TEXT SHOWN -
--*--

Michelangelo Merisi, known as Caravaggio, was the original bad boy, the enfant terrible of Italian painting. Born in Milan in 1571, seven years after the death of the other Michelangelo, for whom he was named, he revolutionised religious painting, often shocking the establishment and the Church by using prostitutes as models and depicting everyday, often sordid scenes as a backdrop for Biblical subjects, in sharp contrast to the lofty treatment of religious themes in Mannerist paintings.
His tragically brief life was like one of his canvases: bold, dramatic, baroque, steeped in blood and sex, alternately heroic and sordid, dominated by chiaroscuro – sadly more scuro than chiaro.
Caravaggio came to live and work in Rome in 1592 and remained there until 1606, when he was forced to flee to Naples, Malta and Sicily after killing a man.
Let Marnie take you on her special Caravaggio Pilgrimage, an artistic and gastronomic tour of the Eternal City.
Good to know It’s designed as a walking tour: each day features several sites that are within reasonable walking distance of one another. But if you’re not a particularly strong walker, you can take the bus or metro, and you don’t have to do the tour in the same order as suggested; you could start with Day 3, for example.

--*--

WHAT THE TASK REQUIRES -
Using the text on Caravaggio, explain why he left Rome in 1606. Answer in one sentence.

PROVIDED DATA -
--*--

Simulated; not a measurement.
{"formula": "InF", "space_group": "Pnma", "property": "optical response and colour of a metal", "method": {"name": "r²SCAN+rVV10", "program": "dft", "known_error": "In our tests on 21 metals, its reflectance near 633 nm missed the measured one by 4 percentage points in the median, but by 19 to 28 in copper, TiN and AuAl₂, and in an earlier test by 38 in VN."}, "notes": ["The spectrum is that of independent particles, without local fields or spin–orbit coupling. The free electrons' damping isn't calculated, but taken as 0.1 eV. The transitions between bands are smeared by 0.1 eV, and their lifetimes, which would smooth peaks and dips, are left out.", "A reflectance is a flat surface's at normal incidence, and the colour is that of its mirror reflection in daylight. They and ε are means over polarisations. The film is free-standing and has that mean ε, and the sunlight is AM1.5G. The sphere is far smaller than the wavelength, and a value for a range is a mean over photon energy.", "Local fields would change ε most for light polarised perpendicular to its chains.", "The lowest plasmon is taken as the first energy at which ε₁ rises through zero with an ε₂ under 2, or under 5 if that zero is sharp. The strongest peak of energy loss can lie far higher."], "caution": "The crystal's structure or ground state is in some doubt; see the notes after the results.", "values": {"unscreened_plasma_energy_of_free_electrons_eV": 1.85, "least_unscreened_plasma_energy_over_polarisations_eV": 1.08, "polarisation_of_plasmon_and_onset": "along c", "lowest_plasmon_eV": 0.67, "interband_onset_eV": null, "width_of_clear_window_above_plasmon_eV": 0.44, "reflectance_percent": {"450 nm": 35, "550 nm": 31, "633 nm": 30, "650 nm": 30}, "permittivity_at_633_nm": {"ε1": 8.2, "ε2": 5.2}, "interband_ε2": {"0.5 eV": 0.42, "0.75 eV": 0.01, "1 eV": 0.04, "1.25 eV": 1.7, "1.5 eV": 3.9, "2 eV": 5.1, "3 eV": 11, "5 eV": 2.5}, "colour_CIELAB": {"L*": 62, "a*": 1, "b*": -6, "C*": 6}, "sunlight_absorbed_by_an_opaque_piece_percent": 71, "daylight_through_a_10_nm_film_percent": 54, "width_of_hyperbolic_range_eV": 0.18, "absorption_of_a_small_sphere_in_water_um2_per_um3": {"400 to 700 nm": 7.5, "700 to 1350 nm": 1.5}, "mean_interband_ε2_from_800_to_2500_nm": 1.1}, "structure": {"cell": {"a": 4.664, "b": 4.092, "c": 7.914}, "sites": [["In", "4c", 0.2193, 0.25, 0.1129], ["F", "4c", 0.5204, 0.25, 0.8947]], "relaxed_in": "r²SCAN+rVV10", "starting_structure": "a calculated one from the Alexandria database"}, "ground_state": {"method": "r²SCAN+rVV10", "program": "dft", "energy_above_hull_meV_per_atom": 69, "magnetic_order": "none"}, "notes_on_the_results": {"notes": ["The free electrons' plasma energy is 1.85 eV (2.0 along a, 1.1 along b and 2.2 along c). The plasmon is given for light polarised along c, where the crystal conducts best. With the transitions between bands, the lowest plasmon lies at 0.67 eV, where that polarisation's ε₁ rises through zero and ε₂, with the free electrons' part, is 1.7. By axis, the lowest plasmons are: 0.70 eV along a, 0.41 eV along b and 0.67 eV along c.", "Up to 8 eV, the mean ε₂ of the transitions between bands has local peaks of 15 at 3.2 eV and 2.4 at 7.4 eV. For light polarised along c, the ε₂ of the transitions between bands is already over 1 at 0.3 eV, the lowest energy that is looked at, so no onset is given. But it falls under 1 higher up. Counting only energies below 5 eV, it stays there longest from 0.52 eV, and that stretch ends at 1.11 eV. It stays under 1 from the plasmon up to 1.11 eV, which is a clear window of 0.44 eV.", "At 633 nm, by axis, ε is 9.8 + 2.6i along a, 8.5 + 1.4i along b and 6.3 + 12i along c. Depending on the polarisation, it reflects 28% along a, 24% along b and 39% along c, a contrast of 15 points.", "Between 0.5 and 5 eV, a small sphere of it in water absorbs with its most prominent peak at 0.60 eV, where its cross-section for each volume is 20 μm² per μm³ and ε is −3.1 + 1.9i for the polarisation that absorbs most. By 5 eV that cross-section has risen further, to 184. The sphere's plasmon needs ε₁ near −3.5 and a small ε₂.", "From 0.46 eV to 0.64 eV the crystal is hyperbolic: ε₁ is negative for one polarisation and positive for another, and in both larger in size than ε₂. The loss matters least at 0.51 eV, where ε is −7.4 + 3.1i along a, 2.2 + 0.88i along b and −9.3 + 4.6i along c. Its lower end is set by the positive ε₁, and just beyond it ε is 1.1 + 1.3i along b. Its upper end is set by the negative ε₁, and just beyond it ε is −1.4 + 1.5i along a.", "The remaining notes are on the crystal's structure and ground state.", "Another structure of this formula, one built by analogy with a form of TlF, in space group Pbcm, lies 33 meV per atom below the crystal."]}, "run_times": {"this_property": ["r²SCAN+rVV10 single point with independent-particle optics (8 atoms, 392 k-points, 196-point k-mesh for the optics, 86 bands, k·p interpolation between the k-points): 52 s on 4 vCPUs (Intel Xeon)."]}}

--*--

WRITTEN REPLY -
Caravaggio was forced to flee Rome, going to Naples, Malta and Sicily, because he had killed a man.